I didn't mean to imply that you can't go as fast as a good backtracking JIT, rather that it's an awful lot of work to.

That said, I do think that building the NFA or converting to DFA takes up-front time, right? Some regex benchmarks create regexes dynamically at runtime over and over and this can add up.

glangdale · on June 22, 2017

Yes, you're right. I was fixating on the wrong interpretation of your post. We do have exactly the problem you describe (startup time) and the cross-over analysis with RE2 ("How much data do I have to scan to catch a simpler compiler") would be interesting against libpcre or another backtracker.

Generally - if you can amortize the startup - we find that it's not that hard to outperform back-trackers. Some of this is chucking effort at the problem (writing SIMD implementations of some parts of the search problem) and could be replicated on the backtracking side of the fence. I do think it's simpler to make an NFA or DFA go fast, however, as the problem is very regular and predictable. The analysis of how you would do more than trivial SIMD optimizations on a true back-tracker break my brain. :-)

ori_b · on June 22, 2017

> yes, you can do capturing in automata but it's pretty hard

Huh, I thought it was fairly easy -- you just need a non-consuming state that pushes a mark onto a stack or pops one off of it. At least, I don't remember much of a problem implementing it when I implemented regex for Myrddin.

The trickiest part of getting matches to work right was getting the order of operations right so that when the VM forked, the state machine would pick the right order of operations to get greedy or non-greedy matches to end at the right place.

Backtracking is a far bigger problem, of course.
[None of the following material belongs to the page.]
Simulation summary

Formula; Space group; System; Functional; Remark; E − E(R3m) [meV atom⁻¹]
6H-SiC; P63mc; started as P63mc; PW91; doubtful: it includes the strain energy of another functional's geometry; -642.2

glangdale · on June 22, 2017

There are many types of automata, but if your description of "automata" includes phrases like "when the VM forked" I'm guessing that you're doing something pretty different to what we're doing. :-)

In our normal execution model, we also can't have a stack. Hyperscan is not allowed to go get more memory at run-time nor is it allowed to grab more storage proportional to the size of the input.

When we had a capturing prototype, we broke a lot of these rules (you needed either O(N) or O(lg(N)) side storage). We never had something that entirely fit our normal strictures and still did capturing; we couldn't do it in streaming mode either. We had something that could exactly simulate what you'd get with libpcre in terms of capturing and quantifiers as long as you could live with block mode and some limits on scan size dictated by our side storage use. The main problem? It was complex, and we didn't have a customer for it (this was back when we were a startup).

ori_b · on June 23, 2017

Fair -- I think the tagged DFA approach (https://laurikari.net/tre/) is the usual approach for doing captures without memory at runtime, but I haven't had a chance to look deeper into it.